Carried by an appealing narrator, this latest from the bestselling author of Shoe Addicts Anonymous (2007, etc.) features the exploits of a personal chef and her collection of oddball clients.
Gemma Craig is 38 and single. And that’s okay. She’s not sure she has what it takes for a long-term relationship (she averages two months), and anyway, she is satisfied with her life: friends, family and a career she enjoys. As a personal chef in D.C., she has a string of clients that both amuse her and keep her solvent. Mondays are the Van Houghtens—restricted diet, no flavor, neurotic wife. Tuesday is “Mr. Tuesday,” a client she has only met through addictively cheeky notes. Then there’s Lex, a gallant older bachelor who owns a department store. Thursdays are the Olekseis, a large Russian family that may have ties to the Russian Mafia; for all Gemma knows, they could head the Russian Mafia. Fridays are filled by Lex’s overweight niece Willa, a shut-in who has made a fortune from online poker.
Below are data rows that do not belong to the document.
First-principles data

We ran DFT (r2SCAN) on Ga3Ag2La3 (Cmcm, No. 63) and found that its electronic density of states at the Fermi level N(E_F) is 0.69 per eV per atom.

When Bi5LaCa2 (I4/mmm, No. 139) is calculated with r²SCAN+rVV10, the wavelength at the reflectance minimum is 510 nm and the reflectance R(λ_dip) is 48 %.

When Sn2GaPd8 (Immm, No. 71) is calculated with DFT (r2SCAN), the orbital-resolved DOS at E_F for Pd 4d (eV⁻¹ per Pd atom) is 0.25, the orbital-resolved DOS at E_F for Ga 4s (eV⁻¹ per Ga atom) is 0.060, the orbital-resolved DOS at E_F for Ga 4p (eV⁻¹ per Ga atom) is 0.34, the orbital-resolved DOS at E_F for Sn 5s (eV⁻¹ per Sn atom) is 0.063 and the orbital-resolved DOS at E_F for Sn 5p (eV⁻¹ per Sn atom) is 0.46.

When NbNi6Al (P-6m2) is calculated with DFT (r2SCAN), the Nb 4d orbital occupancy per atom is 4.4, the barycentre of the filled part of the Nb 4d band referenced to the Fermi energy is -3.37 eV, the Ni 3d orbital occupancy per atom is 8.8, the barycentre of the filled part of the Ni 3d band referenced to the Fermi energy is -2.09 eV, the Al 3p orbital occupancy per atom is 2.5 and the barycentre of the filled part of the Al 3p band referenced to the Fermi energy is -4.15 eV.

When Er3PrS6 (P2_1/m, No. 11) is calculated with DFT (r2SCAN), the Pr 5d orbital occupancy per atom is 1.8, the Er 5d orbital occupancy per atom is 1.8, the S 3p orbital occupancy per atom is 4.7 and the occupied S 3p band centre relative to the VBM is -2.21 eV.

When C10H16BrCuN4Se2 (C2/c, No. 15) is calculated with r²SCAN+rVV10, the formation energy from the elements is -0.1 eV atom⁻¹.

We ran DFT (r2SCAN) on AgPd8Sr3 (R3m, No. 160) and found that its formation energy from the elements is -0.5 eV atom⁻¹.

When CrVTi (Imma, No. 74) is calculated with DFT (r2SCAN), the stiffness matrix element C11 is 258 GPa, the stiffness matrix element C12 is 134 GPa, the stiffness matrix element C13 is 169 GPa, the stiffness matrix element C22 is 232 GPa, the stiffness matrix element C23 is 155 GPa and the stiffness matrix element C33 is 239 GPa.

When AgBF4 (Pnma) is calculated with DFT (r2SCAN), the Ag 4d orbital occupancy per atom is 10, the occupied Ag 4d band centre relative to the VBM is -0.36 eV, the B 2p orbital occupancy per atom is 0.8, the occupied B 2p band centre relative to the VBM is -6.62 eV, the F 2p orbital occupancy per atom is 5.5 and the occupied F 2p band centre relative to the VBM is -4.44 eV.

When V3Ta2Ge (R-3m, No. 166) is calculated with DFT (r2SCAN), the calculated band gap E_g is 0.0 eV.

When RhTi2Zr (Immm, No. 71) is calculated with DFT (r2SCAN), the orbital-resolved DOS at E_F for Zr 4d (eV⁻¹ per Zr atom) is 0.53, the orbital-resolved DOS at E_F for Ti 3d (eV⁻¹ per Ti atom) is 0.90 and the orbital-resolved DOS at E_F for Rh 4d (eV⁻¹ per Rh atom) is 0.37.

We ran r²SCAN+rVV10 on SrNa4Ge2Se6 (C2, No. 5) and found that its energy offset between the first and second valence bands is 0.09 eV.

We ran hybrid DFT (HSE06) on InAcO2Se (P2_1/m, No. 11) and found that its calculated minimum direct band gap is 2.68 eV, its calculated band gap in the presence of spin-orbit coupling is 2.50 eV and its calculated E_g^dir (with SOC) is 2.61 eV.

We ran r²SCAN+rVV10 on C13H16O5 (C2, No. 5) and found that its V/N is 8 Å^3/atom.

When La6PtAu2N (P21/c) is calculated with DFT (r2SCAN), the density of states at the Fermi energy including spin-orbit interaction is 0.78 per eV per atom.

We ran DFT (r2SCAN) on Sr3Cu4Ga2 (C2/m) and found that its shear elastic modulus is 23.6 GPa, its modulus of elasticity is 61.2 GPa, its Poisson's ratio is 0.29, its theoretical density is 5.47 g/cm3, its bulk modulus B is 48.8 GPa and its elastic anisotropy (universal index) is 1.6.

We ran DFT (r2SCAN) on Ti3Al5 (Cmmm) and found that its interband contribution to ε_2 at 3 eV is 15 and its interband contribution to ε_2 at 5 eV is 12.

We ran r²SCAN+U on Rb2CuC2O6 (Fdd2, No. 43) and found that its V/N is 15 Å^3/atom.

Measurements on Ca3AlSb3 (Pnma) find a bulk modulus of 39.1 GPa (speed of sound). We ran r²SCAN+rVV10 on Ca3AlSb3 (Pnma) and found that its bulk modulus B_0 is 43 GPa.

When Zn4Pt2Ca (P4_2/mnm, No. 136) is calculated with DFT (r2SCAN), the shortest Pt–Zn distance is 2.57 Å and the shortest Ca–Pt distance is 2.96 Å.

We ran r²SCAN+rVV10 on C4H8N2O6U (C2/c) and found that its formation energy from the elements is -0.9 eV atom⁻¹.

When Y2RaSi2O7F2 (P-1, No. 2) is calculated with DFT (r2SCAN), the formation energy from the elements is -3.6 eV atom⁻¹.

We ran DFT (r2SCAN) on CrGa2InSe6 (C2/c, No. 15) and found that its calculated band gap E_g is 0.7 eV.

We ran DFT (r2SCAN) on Zn5Cr (P-62m, No. 189) and found that its V/N is 14 Å^3/atom.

This no-strings-attached nurturing suits Gemma, until she meets Mack. The two have a memorable night, but they part without the essentials—names and numbers—which seemed a little pointless in the midst of all that passion. A watery mistake blurs Mack’s goodbye note and number, and that’s that. Gemma can’t help but revisit that night in her fantasies, even though she has more urgent concerns: she’s losing her weekend catering jobs and thinks Mrs. Van Houghten is sabotaging her business. And she’s also found out...well, let's just say things get complicated.
A lovable heroine and an engaging cast of eccentrics makes for a cheerful summer read.